» **Aim of the task**
List every item that the text below about the LJSpeech dataset says is in the public domain.

This is a public domain speech dataset consisting of 13,100 short audio clips of a single speaker reading passages from 7 non-fiction books. A transcription is provided for each clip. Clips vary in length from 1 to 10 seconds and have a total length of approximately 24 hours.

The texts were published between 1884 and 1964, and are in the public domain. The audio was recorded in 2016-17 by the LibriVox project and is also in the public domain.

The above information is from the LJSpeech website.

VITS

This recipe provides a VITS model trained on the LJSpeech dataset.

Pretrained model can be found here.

For tutorial and more details, please refer to the VITS documentation.

» **Dataset extract**

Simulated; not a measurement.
{"formula": "Cu4In3Sn", "space_group": "Pmm2", "property": "orbital make-up of the electronic states", "method": {"name": "r²SCAN, with Löwdin's projections of the states", "program": "our DFT code", "known_error": "In our tests on 61 crystals, our DFT code and VASP agreed within 0.05 eV on a centre and 1 point on a share nine times in ten, but another choice of orbitals often changes a share by 10 to 60% of itself, and typically moves a centre by 0.1 eV, or by 0.3 for an early metal's d and 0.7 for a metal's p."}, "notes": ["Our DFT code projects the states on free atoms' orbitals, made orthogonal by Löwdin's method, and our own script averages over energy, so counts and shares are approximate.", "A shell's centre is the mean energy of the middle 80% of its filled states, over all its element's atoms, and its marks are the means around their 10% and 90% points. Its count includes its share of the bonds, so a formally empty shell has one too.", "Energies are from the Fermi level, and states are counted down to −12 eV, or −17 for In 5s, In 5p, Sn 5s and Sn 5p. A shell may have gaps between its marks, so its centre is a mean and needn't be a level. Weight in a distant band can pull a mark far out, and the centre too.", "Densities of states are of both spins, and are converged to about 5%, except beside narrow peaks and in dips. Those at the Fermi level are averaged over about 0.1 eV, so beside a steep edge they take in its tail.", "The rest of the states lies in shells that aren't named, such as most elements' outer s, or in no orbital, as between the atoms. Most metals' empty p shells aren't projected on, so their neighbours' counts and shares take in part of that weight.", "These states are calculated without spin–orbit coupling, which would split In 5p and Sn 5p.", "The remaining notes are on the crystal's structure and ground state.", "r²SCAN puts grey tin, the reference for Sn, about 0.1 eV per atom too far below white tin, the metal (against the real difference in Mehl et al., arXiv:2010.07168). So a metal's formation energy can be about 0.1 eV too high for each Sn atom, as our fit to measured intermetallics also finds, with a wide scatter. That changes its energy above the hull only where elemental Sn is a competing phase."], "values": {"filled_shells": {"Cu 3d": {"electrons_per_atom": 9.7, "centre_eV": -3.37, "lower_mark_eV": -4.3, "upper_mark_eV": -2.5}, "In 5s": {"electrons_per_atom": 1.3, "centre_eV": -5.23, "lower_mark_eV": -8.7, "upper_mark_eV": -1.0}, "In 5p": {"electrons_per_atom": 2.2, "centre_eV": -3.65, "lower_mark_eV": -8.0, "upper_mark_eV": -0.6}, "Sn 5s": {"electrons_per_atom": 1.6, "centre_eV": -7.01, "lower_mark_eV": -10.1, "upper_mark_eV": -1.5}, "Sn 5p": {"electrons_per_atom": 2.8, "centre_eV": -3.55, "lower_mark_eV": -7.4, "upper_mark_eV": -0.7}}, "states_at_the_fermi_level_per_eV_per_atom": 0.3, "mean_states_per_eV_per_atom_in_ranges_from_the_fermi_level": {"−1.5 to 0 eV": 0.38, "−0.3 to 0 eV": 0.32, "0 to 0.3 eV": 0.3, "0 to 1.5 eV": 0.29}, "shares_at_the_fermi_level_percent": {"In 5p": 39, "Sn 5p": 16, "In 5s": 14, "Cu 3d": 13, "Sn 5s": 3, "the rest": 15}, "states_at_the_fermi_level_per_eV_per_atom_of_its_element": {"Cu 3d": 0.078, "In 5s": 0.11, "In 5p": 0.31, "Sn 5s": 0.081, "Sn 5p": 0.39}}, "structure": {"cell": {"a": 3.547, "b": 4.101, "c": 9.711}, "sites": [["Cu", "1a", 0, 0, 0], ["Cu", "1b", 0, 0.5, 0.1492], ["Cu", "1c", 0.5, 0, 0.5029], ["Cu", "1d", 0.5, 0.5, 0.652], ["In", "1a", 0, 0, 0.7204], ["In", "1b", 0, 0.5, 0.4283], ["In", "1c", 0.5, 0, 0.2259], ["Sn", "1d", 0.5, 0.5, 0.9301]], "relaxed_in": "r²SCAN", "starting_structure": "a guess, made by putting other elements into another crystal's structure, and relaxing or resizing it with learned potentials"}, "ground_state": {"method": "r²SCAN", "program": "our DFT code", "energy_above_hull_meV_per_atom": 77, "magnetic_order": "none"}, "notes_on_the_results": {"notes": ["Within 1.5 eV of the Fermi level the density of states, per eV and atom and averaged over about 0.1 eV, is highest (0.44) at −1.35 eV. Within 1.5 eV of the Fermi level it is lowest (0.26) at +0.75 eV."]}, "run_times": {"this_property": ["Our DFT code, r²SCAN single point with density of states (8 atoms, 360 k-points, 2,128-point k-mesh for the density of states): 44 s on 16 vCPUs (AMD EPYC)."]}}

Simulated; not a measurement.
{"formula": "Tl2CaMnBr6", "space_group": "R-3", "property": "refractive index and optical absorption", "method": {"name": "r²SCAN+U+rVV10 by independent particles, moved to HSE06's gap, without excitons, local fields, phonons or spin–orbit coupling", "program": "dft", "known_error": "We have no test on magnets, and in our tests on 54 other crystals with direct gaps over 1.2 eV, it missed the refractive index measured below the gap by 3% on average."}, "notes": ["In a magnet one shift for all transitions is crude, and those within an ion's own shell, which colour many such crystals, are missing. If p, d or f levels of Tl form a band edge, spin–orbit coupling mixes them, which can brighten a weak or forbidden transition, though not one that parity forbids, and can shrink the spread between polarisations.", "Spin–orbit coupling, which is left out, narrows the band gap by an estimated 0.27 eV, and may move the onsets by as much.", "The onsets share the error of HSE06's gap. In our tests on 44 magnetic insulators of 3d metals, HSE06 missed the measured gap, mostly an edge of absorption, by 0.7 eV on average, and was usually too wide.", "The remaining notes are on the crystal's structure and ground state.", "In our tests on five chlorides and bromides, the gap in r²SCAN with a U was up to 1.5 eV too narrow.", "With spin–orbit coupling a gap in r²SCAN+U+rVV10 is usually too narrow, so it needn't be nearer the real one than the gap without.", "r²SCAN+U+rVV10 can choose the wrong magnetic order, or give one to a crystal that really has none."], "values": {"refractive_index_at_long_wavelengths": 1.99, "electronic_permittivity": 3.98, "refractive_index_at_589_nm": 2.06, "refractive_index_at_589_nm_by_polarisation": {"across c": 2.07, "along c": 2.03}, "birefringence_at_long_wavelengths": 0.039, "birefringence_at_589_nm": 0.043, "abbe_number": 23, "onset_of_direct_absorption_at_1_per_μm_eV": 4.63, "onset_above_band_gap_eV": 0.11, "onset_of_direct_absorption_at_10_per_μm_eV": 5.0, "direct_absorption_at_589_nm_per_μm": 0, "efficiency_of_an_ideal_solar_cell_0.5_μm_thick_by_direct_absorption_percent": 0.0}, "structure": {"cell": {"a": 7.734, "c": 18.15}, "sites": [["Tl", "6c", 0, 0, 0.2646], ["Ca", "3a", 0, 0, 0], ["Mn", "3b", 0, 0, 0.5], ["Br", "18f", 0.0157, 0.4316, 0.2496]], "relaxed_in": "r²SCAN+U+rVV10 (U = 1.7 eV on Mn)", "starting_structure": "a calculated one from the Alexandria database"}, "ground_state": {"method": "r²SCAN+U+rVV10", "program": "dft", "energy_above_hull_meV_per_atom": 41, "magnetic_order": "antiferromagnetic"}, "notes_on_the_results": {"notes": ["Every transition is moved up by 0.55 eV, which makes the least direct gap 4.59 eV, as in HSE06. The band gap in HSE06 is 4.52 eV, and without phonons nothing is absorbed between the two.", "The transition across r²SCAN+U+rVV10's least direct gap is forbidden or nearly so: its Kane energy 2|p|²/m is under 0.01 eV. The first transition at that point whose mean Kane energy is 1 eV or more lies 0.08 eV higher.", "Some polarisation reaches 1 per μm at 4.60 eV, and at 4.70 eV all of them do, a spread of 0.09 eV. By axis, it is first reached at 4.70 eV across c and 4.60 eV along c.", "Up to 12 eV, the mean ε₂, smoothed by 0.1 eV, has peaks of 7.6 at 6.4 eV and 3.4 at 10.3 eV.", "The remaining notes are on the crystal's structure and ground state.", "The spins lie 7.5 Å or more apart and hardly couple, so they would be paramagnetic at all but the lowest temperatures."]}, "run_times": {"this_property": ["HSE06 single point with band energies (20 atoms, 16 k-points, bands at 4 k-points, spin-polarised): 1.9 min on 16 vCPUs (Intel Xeon).", "r²SCAN+U+rVV10 single point with independent-particle optics (20 atoms, 64 k-points, 222 bands, k·p interpolation between the k-points, spin-polarised): 52 s on 16 vCPUs (AMD EPYC).", "r²SCAN+U+rVV10 single point with independent-particle optics (20 atoms, 64 k-points, 1 k-point for the optics, 72 empty bands, spin-polarised): 64 s on 16 vCPUs (Intel Xeon).", "Together these used 61 vCPU-minutes."]}}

» **Response**
- The speech dataset of 13,100 short audio clips
- The texts, published between 1884 and 1964
- The audio, recorded in 2016-17 by the LibriVox project